### [TASK PROMPT]
In the drywell corrosion excerpt, what minimum allowable manufacturing tolerance is given for the 1.500 inch thick plate under the J13 penetration sleeve?

### [READING PASSAGE]
_ _ _ _ _ _ _
The specified UT thickness measurements to be taken over the next 3 refueling outages, in combination with the readings taken in the October 2010 refueling outage, will determine the actual corrosion rate of the drywell external surface in the area below penetration J13, which has been established as the only area of interest for potential drywell shell corrosion due to periodic exposure to reactor cavity leakage. The identified corrosion rate will be part of the basis for ongoing monitoring activities, including UT thickness measurements. Ongoing monitoring activities will be established at an appropriate frequency and in a sufficient number of locations to assure that the intended functions of the drywell are maintained consistent with the CLB for the period of extended operation. If the reactor cavity leakage cannot be repaired prior to entering the period of extended operation, then the monitoring activities and evaluations of the Final Interim Staff Guidance LR-ISG-2006-01 will be implemented in accordance with Enhancement 10. There is no need to revise Enhancement 10 to include UT thickness measurements each refueling outage because the drywell shell corrosion rate will be established following implementation of the revised Enhancement 9, and ongoing monitoring requirements will be established based on the identified corrosion rate well before entering the period of extended operation.
Also as part of the response to this RAI, the Operating Experience portion of LRA Appendix B, Section B.2.1.28 (ASME Section XI, Subsection IWE), on page B-1 32 is revised to include additional information obtained during the October 2010 refueling outage. A new operating experience item (#4) is added, shown below in bold italics.
- 4. During the 2009 refueling outage, a small water leak was found trickling out of Reactor Building concrete wall penetration sleeve J13 from the drywell air gap region at Azimuth 2250. Analysis of the water identified it as refueling water.
In the October 2010 refueling outage, water was found trickling out of the same penetration sleeve as in the 2009 refueling outage as well as an adjacent penetration sleeve. Analysis of the water again identified it as refueling water.
Approximately 350 UT thickness measurements were taken during the October 2010 refueling outage to determine if leakage from the reactor cavity has resulted in external corrosion of the drywell shell. Thickness measurements were all above nominal plate thickness except the 1.500 inch thick plate under the J13 penetration sleeve area. This plate had UT readings below nominal plate thickness, but the average readings were above the plate minimum allowable manufacturing tolerance (1.490 inches). This region of the drywell shell has been established as an area of interest for augmented inspections and will be re-examined in future outages.
The water leakage stopped after the refueling cavity was drained at the end of the refueling outage. The suspected source of the water was at the reactor
Enclosure A LR-N11-0016 Page 7 of 10 cavity seal plate area. Visual inspections using a boroscope inserted through penetration sleeves confirmed that there are no obstructions in the drywell air gap or around the penetrations that could retain water against the drywell shell. In addition these inspections observed no sign of accumulated water at the bottom of the air gap. The inspected surfaces of the drywell shell and penetrations appeared in good condition. The air gap drain lines were inspected in 2009 and observed to be open. However, during the drain line inspection in the October 2010 refueling outage performed using more sophisticated equipment, it was discovered that the entrance to the drain lines were covered from inside the air gap, potentially limiting or preventing proper drainage of the air gap region. The water leakage issue and potentially blocked air gap drains were entered into the corrective action process to determine corrective actions and resolve the condition.
_ _ _ _ _ _ _
### [DATA EXTRACT]
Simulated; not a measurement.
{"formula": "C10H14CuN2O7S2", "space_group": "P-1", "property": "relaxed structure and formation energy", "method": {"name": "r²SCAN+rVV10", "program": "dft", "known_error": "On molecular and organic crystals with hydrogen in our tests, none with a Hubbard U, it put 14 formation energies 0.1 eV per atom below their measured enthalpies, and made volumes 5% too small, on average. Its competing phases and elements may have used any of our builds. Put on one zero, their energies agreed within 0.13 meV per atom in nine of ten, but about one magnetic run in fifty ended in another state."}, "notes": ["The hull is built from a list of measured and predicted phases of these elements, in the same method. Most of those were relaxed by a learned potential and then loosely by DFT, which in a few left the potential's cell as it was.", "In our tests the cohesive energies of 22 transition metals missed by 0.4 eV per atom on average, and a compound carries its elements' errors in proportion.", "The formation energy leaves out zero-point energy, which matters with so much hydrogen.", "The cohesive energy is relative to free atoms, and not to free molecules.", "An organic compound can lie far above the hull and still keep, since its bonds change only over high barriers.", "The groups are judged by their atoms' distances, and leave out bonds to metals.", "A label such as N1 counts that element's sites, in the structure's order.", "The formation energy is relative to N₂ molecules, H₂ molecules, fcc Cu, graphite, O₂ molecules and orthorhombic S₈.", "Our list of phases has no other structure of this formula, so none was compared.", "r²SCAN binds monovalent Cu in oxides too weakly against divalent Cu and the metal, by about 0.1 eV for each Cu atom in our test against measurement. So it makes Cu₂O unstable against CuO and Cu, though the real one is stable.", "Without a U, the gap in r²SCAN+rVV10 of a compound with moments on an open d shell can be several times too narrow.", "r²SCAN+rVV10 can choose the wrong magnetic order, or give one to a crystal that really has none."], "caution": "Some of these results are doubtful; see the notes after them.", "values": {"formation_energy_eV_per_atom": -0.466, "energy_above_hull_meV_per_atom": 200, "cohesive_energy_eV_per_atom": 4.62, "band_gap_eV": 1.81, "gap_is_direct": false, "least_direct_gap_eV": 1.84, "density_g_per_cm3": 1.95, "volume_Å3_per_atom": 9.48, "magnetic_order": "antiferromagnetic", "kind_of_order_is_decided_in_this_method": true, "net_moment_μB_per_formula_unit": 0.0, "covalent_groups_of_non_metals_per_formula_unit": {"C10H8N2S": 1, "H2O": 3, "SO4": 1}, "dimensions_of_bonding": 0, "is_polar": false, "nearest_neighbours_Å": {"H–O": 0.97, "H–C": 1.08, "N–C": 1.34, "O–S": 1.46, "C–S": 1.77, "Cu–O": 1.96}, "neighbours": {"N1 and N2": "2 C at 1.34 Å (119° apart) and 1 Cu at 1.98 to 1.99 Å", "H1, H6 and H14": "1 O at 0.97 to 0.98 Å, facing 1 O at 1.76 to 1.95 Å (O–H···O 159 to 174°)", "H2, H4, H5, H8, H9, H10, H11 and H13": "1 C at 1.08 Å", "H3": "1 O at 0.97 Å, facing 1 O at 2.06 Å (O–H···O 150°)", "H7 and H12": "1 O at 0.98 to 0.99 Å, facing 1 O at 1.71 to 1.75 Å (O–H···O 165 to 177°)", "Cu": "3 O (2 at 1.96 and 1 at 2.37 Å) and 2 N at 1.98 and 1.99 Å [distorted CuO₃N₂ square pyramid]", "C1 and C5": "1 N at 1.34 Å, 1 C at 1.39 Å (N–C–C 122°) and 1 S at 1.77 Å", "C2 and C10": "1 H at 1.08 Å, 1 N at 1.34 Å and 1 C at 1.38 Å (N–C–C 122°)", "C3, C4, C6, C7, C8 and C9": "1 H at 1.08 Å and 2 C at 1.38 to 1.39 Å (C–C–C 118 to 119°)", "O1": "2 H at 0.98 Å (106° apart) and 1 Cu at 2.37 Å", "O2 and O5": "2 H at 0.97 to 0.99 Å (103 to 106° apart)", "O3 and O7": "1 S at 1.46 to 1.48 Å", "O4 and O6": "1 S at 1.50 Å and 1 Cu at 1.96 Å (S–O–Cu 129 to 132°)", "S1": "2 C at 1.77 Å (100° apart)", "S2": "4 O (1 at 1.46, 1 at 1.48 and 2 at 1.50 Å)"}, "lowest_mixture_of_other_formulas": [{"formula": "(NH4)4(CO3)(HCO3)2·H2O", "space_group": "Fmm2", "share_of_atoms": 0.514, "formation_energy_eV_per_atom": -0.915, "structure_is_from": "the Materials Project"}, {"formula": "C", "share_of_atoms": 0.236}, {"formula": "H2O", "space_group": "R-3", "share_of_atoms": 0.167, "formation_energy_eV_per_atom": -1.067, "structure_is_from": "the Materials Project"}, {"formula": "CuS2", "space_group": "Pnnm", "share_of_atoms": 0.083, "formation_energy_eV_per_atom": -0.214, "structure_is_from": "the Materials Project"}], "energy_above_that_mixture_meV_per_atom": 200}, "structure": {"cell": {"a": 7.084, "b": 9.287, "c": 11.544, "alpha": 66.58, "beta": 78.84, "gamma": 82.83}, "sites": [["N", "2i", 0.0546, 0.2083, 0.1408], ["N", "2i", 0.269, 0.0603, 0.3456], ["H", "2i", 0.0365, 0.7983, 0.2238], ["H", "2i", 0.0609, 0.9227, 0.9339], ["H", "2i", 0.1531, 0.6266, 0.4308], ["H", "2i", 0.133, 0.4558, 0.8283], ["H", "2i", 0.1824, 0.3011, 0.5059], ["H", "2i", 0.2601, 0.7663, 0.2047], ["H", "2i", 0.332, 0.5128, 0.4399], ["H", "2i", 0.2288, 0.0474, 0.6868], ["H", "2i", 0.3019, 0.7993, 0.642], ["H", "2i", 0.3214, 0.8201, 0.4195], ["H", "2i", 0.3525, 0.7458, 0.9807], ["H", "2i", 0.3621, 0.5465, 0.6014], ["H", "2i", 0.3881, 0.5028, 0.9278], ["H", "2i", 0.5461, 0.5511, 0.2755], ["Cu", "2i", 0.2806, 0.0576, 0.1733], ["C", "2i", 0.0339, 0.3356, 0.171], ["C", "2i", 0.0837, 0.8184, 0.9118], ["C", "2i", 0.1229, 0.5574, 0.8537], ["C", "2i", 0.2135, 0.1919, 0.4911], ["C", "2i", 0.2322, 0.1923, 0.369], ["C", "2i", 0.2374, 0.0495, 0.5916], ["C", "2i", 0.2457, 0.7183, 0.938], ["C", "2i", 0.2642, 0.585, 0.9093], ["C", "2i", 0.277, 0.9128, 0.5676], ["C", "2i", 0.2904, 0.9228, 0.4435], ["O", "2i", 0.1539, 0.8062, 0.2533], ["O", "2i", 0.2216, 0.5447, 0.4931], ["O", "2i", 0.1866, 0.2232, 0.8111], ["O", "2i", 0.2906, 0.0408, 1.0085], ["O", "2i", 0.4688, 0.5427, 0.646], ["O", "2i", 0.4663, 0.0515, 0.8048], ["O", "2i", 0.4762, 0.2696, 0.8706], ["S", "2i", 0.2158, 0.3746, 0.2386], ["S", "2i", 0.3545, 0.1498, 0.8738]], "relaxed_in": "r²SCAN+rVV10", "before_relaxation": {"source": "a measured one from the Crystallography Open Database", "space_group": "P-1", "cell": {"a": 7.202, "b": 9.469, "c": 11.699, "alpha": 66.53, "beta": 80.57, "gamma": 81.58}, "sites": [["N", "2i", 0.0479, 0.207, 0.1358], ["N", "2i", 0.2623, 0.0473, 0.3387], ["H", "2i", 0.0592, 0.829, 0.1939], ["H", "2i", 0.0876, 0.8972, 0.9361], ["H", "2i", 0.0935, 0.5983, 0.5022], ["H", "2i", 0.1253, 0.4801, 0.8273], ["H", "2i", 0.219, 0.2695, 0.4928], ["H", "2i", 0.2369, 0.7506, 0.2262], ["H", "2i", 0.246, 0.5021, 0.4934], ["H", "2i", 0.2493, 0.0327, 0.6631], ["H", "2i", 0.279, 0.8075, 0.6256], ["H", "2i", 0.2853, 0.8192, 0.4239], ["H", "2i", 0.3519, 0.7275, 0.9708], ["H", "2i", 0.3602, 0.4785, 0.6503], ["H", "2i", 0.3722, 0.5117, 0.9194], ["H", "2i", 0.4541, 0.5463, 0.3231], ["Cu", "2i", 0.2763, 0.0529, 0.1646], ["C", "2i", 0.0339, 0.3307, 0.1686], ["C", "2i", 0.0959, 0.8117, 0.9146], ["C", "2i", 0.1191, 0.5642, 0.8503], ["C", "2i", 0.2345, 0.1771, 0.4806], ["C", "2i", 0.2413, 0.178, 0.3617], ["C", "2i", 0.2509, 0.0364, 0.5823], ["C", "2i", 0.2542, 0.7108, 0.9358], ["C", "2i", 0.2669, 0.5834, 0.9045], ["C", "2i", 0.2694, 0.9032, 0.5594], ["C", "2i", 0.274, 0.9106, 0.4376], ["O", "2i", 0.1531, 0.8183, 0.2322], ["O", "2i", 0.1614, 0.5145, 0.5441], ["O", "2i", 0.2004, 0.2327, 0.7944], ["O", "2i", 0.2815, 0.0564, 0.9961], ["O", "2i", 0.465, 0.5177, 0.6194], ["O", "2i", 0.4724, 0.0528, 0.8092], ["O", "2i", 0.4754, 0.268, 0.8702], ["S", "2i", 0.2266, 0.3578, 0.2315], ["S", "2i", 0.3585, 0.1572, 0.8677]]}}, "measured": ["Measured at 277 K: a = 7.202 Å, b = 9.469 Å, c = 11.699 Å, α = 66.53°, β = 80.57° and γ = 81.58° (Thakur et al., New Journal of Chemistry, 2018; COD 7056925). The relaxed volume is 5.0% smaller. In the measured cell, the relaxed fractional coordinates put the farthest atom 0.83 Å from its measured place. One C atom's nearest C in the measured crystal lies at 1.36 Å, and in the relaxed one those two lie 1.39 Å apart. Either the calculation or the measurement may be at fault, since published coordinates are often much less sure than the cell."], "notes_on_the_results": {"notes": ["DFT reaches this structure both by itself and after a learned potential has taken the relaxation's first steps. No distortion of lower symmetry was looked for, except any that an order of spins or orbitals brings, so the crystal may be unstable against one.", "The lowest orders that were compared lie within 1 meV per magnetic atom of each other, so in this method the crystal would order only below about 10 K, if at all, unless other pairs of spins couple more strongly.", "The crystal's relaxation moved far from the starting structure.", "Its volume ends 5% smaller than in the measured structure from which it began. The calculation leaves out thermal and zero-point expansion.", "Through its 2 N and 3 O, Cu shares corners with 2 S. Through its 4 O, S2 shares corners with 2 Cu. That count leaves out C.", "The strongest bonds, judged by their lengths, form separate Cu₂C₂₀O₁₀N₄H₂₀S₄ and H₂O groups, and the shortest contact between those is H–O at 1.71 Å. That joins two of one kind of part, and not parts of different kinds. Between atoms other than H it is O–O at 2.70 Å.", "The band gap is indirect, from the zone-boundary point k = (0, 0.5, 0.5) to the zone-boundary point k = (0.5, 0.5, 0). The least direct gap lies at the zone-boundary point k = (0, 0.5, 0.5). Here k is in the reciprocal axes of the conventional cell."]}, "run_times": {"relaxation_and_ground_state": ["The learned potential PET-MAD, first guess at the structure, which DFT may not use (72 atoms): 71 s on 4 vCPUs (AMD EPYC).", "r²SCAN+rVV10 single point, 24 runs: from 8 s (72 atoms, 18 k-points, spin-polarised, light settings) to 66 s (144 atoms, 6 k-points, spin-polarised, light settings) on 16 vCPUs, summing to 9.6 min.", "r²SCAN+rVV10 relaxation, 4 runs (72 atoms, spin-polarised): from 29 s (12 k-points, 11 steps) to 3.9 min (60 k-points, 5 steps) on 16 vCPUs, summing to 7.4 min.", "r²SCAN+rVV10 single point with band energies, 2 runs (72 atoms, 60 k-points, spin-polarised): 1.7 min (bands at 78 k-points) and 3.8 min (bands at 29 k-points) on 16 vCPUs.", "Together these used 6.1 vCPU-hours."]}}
_ _ _ _ _ _ _
### [REPLY TO THE EXERCISE]
1.490 inches